# [Selected excerpt]
——
Actually this page has two purposes, so naming is bad here.
There was a debate (in kasan for x86_64 thread) about its name, but nobody
come up wit a good name.

So I'll add following comment:

/*
 * This page serves two purposes:
 *   - It used as early shadow memory. The entire shadow region populated with this
 *      page, before we will be able to setup normal shadow memory.
 *   - Latter it reused it as zero shadow to cover large ranges of memory
 *      that allowed to access, but not handled by kasan (vmalloc/vmemmap ...).
 */


>> +static pgd_t tmp_page_table[PTRS_PER_PGD] __initdata __aligned(PAGE_SIZE);
> 
> This doesn't need a full PAGE_SIZE alignment, just PGD_SIZE. You could
> also rename to tmp_pg_dir for consistency with swapper and idmap.
> 

Ok.

>> +
>> +#if CONFIG_PGTABLE_LEVELS > 3
>> +pud_t kasan_zero_pud[PTRS_PER_PUD] __page_aligned_bss;
>> +#endif
>> +#if CONFIG_PGTABLE_LEVELS > 2
>> +pmd_t kasan_zero_pmd[PTRS_PER_PMD] __page_aligned_bss;
>> +#endif
>> +pte_t kasan_zero_pte[PTRS_PER_PTE] __page_aligned_bss;
>> +
>> +static void __init kasan_early_pmd_populate(unsigned long start,
>> +					unsigned long end, pud_t *pud)
>> +{
>> +	unsigned long addr;
>> +	unsigned long next;
>> +	pmd_t *pmd;
>> +
>> +	pmd = pmd_offset(pud, start);
>> +	for (addr = start; addr < end; addr = next, pmd++) {
>> +		pmd_populate_kernel(&init_mm, pmd, kasan_zero_pte);
>> +		next = pmd_addr_end(addr, end);
>> +	}
>> +}
>> +
>> +static void __init kasan_early_pud_populate(unsigned long start,
>> +					unsigned long end, pgd_t *pgd)
——
# [Problem to solve]
List every array that is declared with __page_aligned_bss in the kasan excerpt above, giving for each one its type, its name and the size in square brackets.
——
rhombohedral Ba2La4O9Sr in R3 by MACE-MPA-0 (machine-learned potential) → shear modulus (Hill average) 28.82 GPa, Young's modulus (Hill average) 77.76 GPa, elastic constant C11 140.7 GPa, elastic constant C12 75.58 GPa, elastic constant C13 47.36 GPa, elastic constant C33 152.2 GPa
PdAuIn2 in P4/mmm, at 10 GPa by HSE06 → computed band gap 0.00 eV
K2SnHfTe2Se2 in P2/m by r²SCAN (remark: doubtful: the gap is so narrow that the bands may be inverted) → mean electron mass 0.64 electron masses
trigonal Au2Se in P-3m1 by HSE03 → computed band gap 0.00 eV
monoclinic AlGaS2Te in Cc by r²SCAN → mean electronic relative permittivity 5.481, long-wavelength refractive index (mean over directions) 2.341
geikielite (MgO3Ti) in R-3, (11-20) biaxial strain, ε_∥ = +3%, ε_⊥ = 0 by r²SCAN → lowest optical phonon at the zone centre (negative if imaginary) 200.3 cm⁻¹, mean electronic relative permittivity 4.356, long-wavelength refractive index (mean over directions) 2.087 [expt.: unstrained MgO3Ti (geikielite (hexagonal), R-3): refractive index 2.19 (mean index)]
NaGeO6I in P312, -2% biaxial strain in the (0001) plane by PBEsol → computed band gap 2.86 eV
two-layer pseudowollastonite (CaO3Si), uniaxially strained by +2.4% along [001], zero transverse strain by M06-SX → computed band gap 6.69 eV
rhombohedral Cd4HgSSe4 in R3m by r2SCAN+SOC → computed smallest direct gap 0.404 eV
monoclinic CsCu4RbS8V2 in Pm by PBEsol → transverse speed of sound in a polycrystal 1.763 km/s, elastic Debye temperature 207.0 K
orthorhombic As2SSe2 in Immm by MACE-MPA-0 (machine-learned potential) → volume 23.1 Å³ per atom
rhombohedral AgAu in R-3m by r²SCAN → bulk modulus 129 GPa
tetragonal GaRu2V in P4/mmm by HSE06 (remark: without LO-TO splitting) → top optical phonon 277 cm⁻¹
hexagonal CuLaNiSi in P6_3mc by HSE06 (remark: doubtful: it includes the strain energy of another functional's geometry) → energy of formation -0.53 eV per atom
tetragonal MgN4SnY2 in I-42m by HSE12s (remark: without LO-TO splitting) → top optical phonon 643 cm⁻¹
rhombohedral SSr in R3m by vdW-DF-cx → volume 27.0 Å³ per atom [expt.: SSr (Fm-3m): volume 27.26 Å³/atom (diffraction)]
trigonal RhTiZn in P-3m1 by PBEsol → density of states within about 0.2 eV of the Fermi level 0.556 states/eV per atom, shear modulus (Hill average) 46.76 GPa, Young's modulus (Hill average) 128.8 GPa, elastic constant C11 285.7 GPa, elastic constant C12 131.9 GPa, elastic constant C13 111.8 GPa
tetragonal ordered InAs0.8Sb0.2 in I-4 by PBEsol+D3(BJ) → volume 29.0 Å³ per atom
orthorhombic FeIr3 in Fmmm by HSE06 → net moment 0.97 μB per atom
tetragonal BaLa2Se5Zn in I4/mcm by PBEsol → volume 26.2 Å³ per atom
orthorhombic MgO3V in Cmcm by r²SCAN → volume 13.9 Å³ per atom [expt.: MgO3V (Cmmm): volume 13.88 Å³/atom (diffraction)]
A15 GeNb3, -0.75% axial strain in the [110] direction by PBEsol → density of states within about 0.2 eV of the Fermi level 1.319 states/eV per atom, energy relative to the unstrained cell -0.999 meV/atom, uniaxial stress, positive in tension -0.376 GPa
ZnTlAlSe3Te in P1 by r²SCAN (remark: doubtful) → mean electron mass 0.16 electron masses
rhombohedral AgScTe2 in R3m by B1WC → computed smallest direct gap 1.899 eV
tetragonal AlO2SY in P4mm by LAK → mean electron mass 0.53 electron masses
KCaI2Br in P1, +1% biaxial strain in the (001) plane by PBEsol → volume 41.1 Å³ per atom
cubic BN3Zr4 in Pm-3m by r²SCAN → bulk modulus 235 GPa
hexagonal Ni3Sn, +1.2% axial strain in the [1-100] direction by r²SCAN → lowest optical phonon at the zone centre (negative if imaginary) 99.90 cm⁻¹
monoclinic Ba3MoSe6 in C2/m by PET-OMAD-S (machine-learned potential) → volume 30.1 Å³ per atom
cubic BiK2Na in F-43m by HSE06 → energy of formation -0.42 eV per atom
hexagonal CaGeIn in P6_3/mmc by HSE06 → density of states within about 0.2 eV of the Fermi level 0.304 states/eV per atom
orthorhombic AgBaCaCu in Amm2 by PBEsol → lowest optical phonon at the zone centre (negative if imaginary) 77.13 cm⁻¹, electron-phonon coupling constant λ 0.310, electrons' mean free path at 300 K 7.497 nm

Computed values

When the (311) cubic CaAl2O4 surface (space group Fd-3m) is calculated with r2SCAN (remark: perhaps lowered by a distortion), the γ_surf is 1.0 J/m^2. When orthorhombic FeTi2O5 (space group Cmcm) is calculated with PBEsol+DMFT at 600 K with no U on the anions, the photon energy at which an insulator's DMFT absorption coefficient reaches 5 μm⁻¹ is 2.3 eV, the absorption coefficient at a wavelength of 633 nm from dynamical mean-field theory is 4.1 per μm, the 633 nm optical reflectivity within DMFT is 20 %, the paramagnetic-phase gap from DMFT optics is 1.0 eV and the DMFT-calculated solar absorptivity of the insulator at a film thickness of 200 nm is 44 %. When monoclinic NbVO4 (space group C2/m) (temperature: 300) is calculated with HSE06, the fractional four-phonon scattering rate Γ4/Γ_tot of heat-carrying phonons at 300 K from the HSE06 Boltzmann transport equation (BTE) is 7.1 % and the phonon mean free path at 50% cumulative lattice thermal conductivity at 300 K (BTE, HSE06) is 39.9 nm. We ran r2SCAN on the (311) C15 CaPt2 surface and found that its γ_surf is 1.4 J/m^2. We ran r2SCAN on orthorhombic YPdGe2 (space group Immm) and found that its ω_max(Γ) without LO-TO splitting is 274 cm-1, its min. optical phonon freq. is 36 cm-1 and its vibrational frequency of yttrium moving in phase with its own copies is 129.8 cm-1. We ran r2SCAN on CsAlF4 (space group P-62m) and found that its magnetic moment is 0.0 μB/atom. When La2CuIrO6 (space group P21/c) is calculated with r2SCAN, the density ρ is 8.32 g/cm^3, the decomposition energy (negative if stable) is 22 meV atom⁻¹, the E_coh per atom is 5.89 eV atom⁻¹ and the density of states at the Fermi energy is 0.19 per eV per atom. When ZrAl8C7 (space group R-3m) is calculated with r2SCAN, the density ρ is 3.48 g/cm^3, the decomposition energy (negative if stable) is 11 meV atom⁻¹, the E_coh per atom is 5.80 eV atom⁻¹ and the density of states at the Fermi energy is 0.06 per eV per atom. When orthorhombic K2PdO2 (space group Immm) is calculated with r2SCAN, the formation energy from the elements is -1.2 eV atom⁻¹. We ran linear response in r2SCAN on rhombohedral Bi3Te4 (space group R-3m) and found that its e-ph coupling parameter λ from the r²SCAN meta-GGA is 1.33. We ran r2SCAN on CsCl-type DyCd and found that its electrical resistivity at 300 K is 36 μΩ·cm. We ran phonons at Γ and the response to a field (r2SCAN+U) on Al2MoO6 (space group P42/mnm) and found that its low-frequency dielectric constant used as input to AMSET is 23.7 and its effective polar optical phonon energy is 90 meV. When Ba4Se3S (space group I4/mmm) is calculated with r2SCAN+rVV10, the shear modulus is 24 GPa and the Young's modulus is 61 GPa. We ran r2SCAN on rhombohedral Sc4HfN5 (space group R-3m) and found that its majority-minus-minority spin polarisation of the current is 0.00 %, its minimum plasma frequency over all directions is 3.43 eV, its plasma frequency maximized over polarization directions is 4.51 eV, its product of bulk resistivity and electron mean free path is 21.5 10⁻¹⁶ Ω m², its resistivity times electron mean free path along the axis where the product is smallest is 18.2 10⁻¹⁶ Ω m² and its product of bulk resistivity and mean free path along the least favourable axis is 34.0 10⁻¹⁶ Ω m². We ran r2SCAN, of the electrons alone, at long wavelengths on orthorhombic RbCuO2 (space group Cmcm) and found that its optical birefringence is 0.863 and its refractive index is 1.896. We ran r2SCAN on hexagonal Hf2TiN (space group P63/mmc) and found that its CIELAB a* − b* is 1.9. We ran Boltzmann equation in the hybrid HSE06 on orthorhombic CdTa2O6 (space group Pbcn) and found that its HSE06 BTE fraction of phonon thermal conductivity arising from intermode tunneling at 300 K is 15.73 %, its HSE06 Boltzmann-transport lattice thermal conductivity anisotropy (highest/lowest direction) at 300 K is 1.47, its smallest eigenvalue of the HSE06 κl tensor at 300 K is 3.07 W m⁻¹ K⁻¹, its average phonon broadening relative to mode frequency at 300 K from the BTE with the HSE06 hybrid functional is 2.62 % and its mean phonon thermal conductivity at 300 K from Boltzmann transport with the HSE06 hybrid functional is 3.77 W m⁻¹ K⁻¹. When Zr2PSe2 (space group R-3m) is calculated with r2SCAN+rVV10, the theoretical energy band gap is 0.0 eV. We ran r2SCAN+rVV10 on the (111) orthorhombic ZrSn2 surface (space group Fddd) and found that its γ_surf is 1.3 J/m^2. When orthorhombic Ba2La2Se5 (space group Cmce) is calculated with r2SCAN, the formation energy from the elements is -2.4 eV atom⁻¹. When the (20-21) surface of Ti4SiC2 (space group P63/mmc) is calculated with r2SCAN, the γ_surf is 2.2 J/m^2. When rhombohedral CdGa4Sb4S (space group R3m) is calculated with HSE06, the theoretical smallest direct gap is 0.58 eV. When the (10-14) rhombohedral Bi2GeSe4 surface (space group R3m) is calculated with r2SCAN+rVV10 (remark: may be polar), the γ_surf is 0.5 J/m^2. When NaGaSi2O6 clinopyroxene is calculated with HSE06, the theoretical smallest direct gap is 6.56 eV and the theoretical Eg (with SOC) is 6.45 eV. When trigonal HfIn4C4 (space group P-3m1) is calculated with PBEsol, the theoretical energy band gap is 0.0 eV. We ran HSE06 on orthorhombic Tb7Cu2Te2 (space group Imm2) (remark: 4f moments left out; the magnetic order is undecided) and found that its largest atomic magnetic moment is 0.11 μ_B and its μ_0M_s is 0.06 T. We ran r2SCAN on monoclinic Y5Zn2 (space group C2/c) and found that its formation energy from the elements is -0.2 eV atom⁻¹. When orthorhombic FePtO4 (space group Cmmm) is calculated with r2SCAN+U, the MFP above which phonons contribute half of κL at 300 K from the Boltzmann transport equation with r²SCAN+U is 88.7 nm and the r2SCAN+U BTE 4ph share of heat-carrying phonon scattering at T = 300 K is 4.8 %. We ran r2SCAN on the (22-1) monoclinic Hf5N2 surface (space group C2/c) and found that its γ_surf is 2.0 J/m^2. When tetragonal SrAu2O4 (space group I41/a) (temperature: 300, mass of: Sr, mass: 300.0) is calculated with Boltzmann equation in r2SCAN, with Sr's mass set to 300, the average lattice thermal conductivity at 300 K (BTE, r2SCAN) with the atomic mass of one element changed is 10.18 W m⁻¹ K⁻¹, the lattice thermal conductivity along the most conductive direction at 300 K (BTE, r2SCAN, atomic mass of one element changed) is 11.57 W m⁻¹ K⁻¹, the r2SCAN BTE phonon thermal conductivity κph in the direction of poorest heat conduction at 300 K, with one element assigned a different mass is 9.48 W m⁻¹ K⁻¹, the lattice thermal conductivity anisotropy κ_max/κ_min at 300 K with one element's mass changed (BTE, r2SCAN) is 1.22, the isotopically pure average lattice thermal conductivity at 300 K (r2SCAN, BTE, one element's mass changed) is 10.24 W m⁻¹ K⁻¹ and the average phonon linewidth-to-frequency ratio at 300 K from the r2SCAN Boltzmann transport equation with the mass of one element modified is 0.82 %. We ran r2SCAN+rVV10 on orthorhombic CsCuZrS3 (space group Cmcm) and found that its K0 is 47 GPa. We ran r2SCAN on cubic Ba2ZnWO6 (space group Fm-3m) and found that its largest principal value of the r2SCAN BTE lattice thermal conductivity tensor at 300 K is 4.56 W m⁻¹ K⁻¹.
——
# [Result of the exercise]
- pud_t, kasan_zero_pud, PTRS_PER_PUD
- pmd_t, kasan_zero_pmd, PTRS_PER_PMD
- pte_t, kasan_zero_pte, PTRS_PER_PTE